Losing Interest: No Interest Student Loans with a Cost Offset
Executive Summary
An increasingly large share of student borrowers are unable to pay down their loan principal. Their balances grow primarily because interest is accumulating faster than the payments they are making. Known as negative amortization, the accumulated interest is added onto the original loan principal, compounding interest and increasing future repayment obligations.
Nearly one-quarter of all payments made by student loan borrowers in 2019, were interest payments. Interest payments alone reached $22.4 billion, up from $13.1 billion in 2015.
Rising loan balances, even while borrowers are in repayment, is a growing problem that disproportionately affects low-income borrowers and students of color.

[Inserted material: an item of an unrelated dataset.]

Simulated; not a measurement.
{"formula": "Ba2CrSbO6", "space_group": "Fm-3m", "property": "dielectric response", "method": {"name": "r²SCAN+U (U = 1 eV on Cr) finite displacements for the vibrations and the Born charges, by forces and Berry phases, and HSE06 perturbation theory for the electronic permittivity, at 0 K, in its magnetic order and averaged over that order's domains", "program": "dft", "known_error": "In our tests of this method on magnetic insulators in which HSE06 gave a value, most of them with a U, the electronic permittivity was typically 5% from the measured one (12 crystals, whose mean errors reached 10%), and the static one typically 7% (15, many measured at room temperature, whose mean errors reached 21%)."}, "notes": ["Perturbation theory here doesn't take r²SCAN with spin, so the electronic permittivity is HSE06's, on the same structure.", "The indices and the reflectance, at normal incidence, hold well below the gap and above the vibrations, and the polarisability is by Clausius and Mossotti's relation.", "Tensors have x along a and y in the plane of a and b, and a Born tensor is that of the atom at its site's listed position, with a row for each direction of the field.", "The listed frequencies are harmonic, at Γ and transverse, with each degenerate set given once. Stability away from Γ wasn't calculated.", "The values leave out spin–orbit coupling.", "The remaining notes are on the crystal's structure and ground state.", "In our tests on oxides, the gap in r²SCAN with a U missed measured ones by 0.5 eV on average, and was about as often too wide as too narrow.", "r²SCAN+U can choose the wrong magnetic order, or give one to a crystal that really has none."], "structure": {"cell": {"a": 8.066}, "sites": [["Ba", "8c", 0.25, 0.25, 0.25], ["Cr", "4a", 0, 0, 0], ["Sb", "4b", 0.5, 0.5, 0.5], ["O", "24e", 0.2523, 0, 0]], "relaxed_in": "r²SCAN+U (U = 1 eV on Cr)", "starting_structure": "a calculated one from the Alexandria database"}, "values": {"static_permittivity": 16.8, "electronic_permittivity": 4.39, "ionic_permittivity": 12.4, "refractive_index": 2.09, "principal_refractive_indices": [2.095, 2.095, 2.095], "birefringence": 0.0, "reflectance_below_the_gap": 0.125, "electronic_polarisability_Å3_per_formula_unit": 16.6, "static_permittivity_tensor": [[16.8, 0, 0], [0, 16.8, 0], [0, 0, 16.8]], "electronic_permittivity_tensor": [[4.39, 0, 0], [0, 4.39, 0], [0, 0, 4.39]], "born_charges_e": [{"site": "Ba", "mean": 2.79}, {"site": "Cr", "mean": 3.91}, {"site": "Sb", "mean": 5.52}, {"site": "O", "mean": -2.5, "tensor": [[-3.75, 0, 0], [0, -1.87, 0], [0, 0, -1.87]]}], "infrared_active_frequencies_cm-1": [159, 286, 330, 566], "permittivity_that_each_adds": [2.53, 8.12, 0.2, 1.51], "other_optical_frequencies_cm-1": [133, 153, 274, 372, 511, 744], "highest_polar_longitudinal_frequency_cm-1": 711}, "ground_state": {"method": "r²SCAN+U", "program": "dft", "energy_above_hull_meV_per_atom": 0, "magnetic_order": "antiferromagnetic"}, "notes_on_the_results": {"notes": ["Of the 12.4 that the ions add to the mean permittivity, 8.12 comes from the vibration at 286 cm⁻¹ (kinetic energy 64% O and 31% Cr), 2.53 from that at 159 cm⁻¹ (49% Ba, 26% Sb and 15% O) and 1.51 from that at 566 cm⁻¹ (94% O). The polar vibrations' mean frequency, weighted by what each adds and taken over inverse squares, is 245 cm⁻¹.", "The lowest optical vibration's kinetic energy is 100% Ba, and the highest one's 100% O.", "The structure's symmetry forbids piezoelectricity.", "For comparison, the crystal was relaxed again and calculated wholly in PBEsol, with a U of 2.8 eV on Cr. Its volume there is 1.3% smaller. Its gap on the k-mesh is then 1.15 eV. That gives a mean electronic permittivity of 5.24 and a static one of 18.9, with the lowest vibration at 121 cm⁻¹. That relaxation, and any run in PBEsol with phonons or Berry phases, count in this record's times, but not in its values."]}, "run_times": {"this_property": ["r²SCAN+U finite-difference Γ-point phonons with their ground state (20 atoms, 64 k-points, spin-polarised): 1.8 min on 16 vCPUs (AMD EPYC).", "r²SCAN+U single point with Berry-phase polarisation, 5 runs (20 atoms, 100 k-points, spin-polarised): 17 to 34 s each on 4 vCPUs (AMD EPYC), summing to 2.5 min.", "r²SCAN+U single point with Berry-phase polarisation, 8 runs (20 atoms, 100 k-points, spin-polarised): 13 to 28 s each on 16 vCPUs (AMD EPYC), summing to 2.6 min.", "HSE06 single point (20 atoms, 3×3×3 k-mesh, spin-polarised): 20 s on 16 vCPUs (AMD EPYC).", "HSE06 DFPT permittivity and Born charges with their ground state (20 atoms, 3×3×3 k-mesh, further k-points of its own for the field's response, spin-polarised): 1.9 min on 32 vCPUs (AMD EPYC).", "PBEsol+U single point, 2 runs (20 atoms, spin-polarised): 9 s (36 k-points) and 23 s (150 k-points) on 4 vCPUs (AMD EPYC).", "PBEsol+U relaxation (20 atoms, 36 k-points, spin-polarised, 5 steps): 20 s on 4 vCPUs (AMD EPYC).", "PBEsol+U single point with band energies (20 atoms, 150 k-points, bands at 44 k-points, spin-polarised): 13 s on 16 vCPUs (AMD EPYC).", "PBEsol+U single point with band energies (20 atoms, 150 k-points, bands at 3 k-points, spin-polarised): 23 s on 4 vCPUs (AMD EPYC).", "PBEsol+U DFPT Γ-point phonons, permittivity and Born charges with their ground state (20 atoms, 96 k-points, further k-points of its own for the field's response, spin-polarised): 94 s on 16 vCPUs (AMD EPYC).", "Together these used 3.0 vCPU-hours."]}}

Black graduates who currently experience labor market discrimination and occupational segregation are also much more likely to experience negative amortization.
While addressing the burden of student debt will take a multi-faceted approach, one way to provide substantial relief to current and future borrowers is to provide no interest student loans with a cost offset.
Compared to an IBR plan, a no interest repayment plan is simple. Not only is the monthly repayment amount lower, it also stays the same over the lifetime of the loan instead of fluctuating or increasing over time (which an IBR does since it's based on income).
To offset the cost of waiving interest payments, the government can invest the principal payments to generate revenue.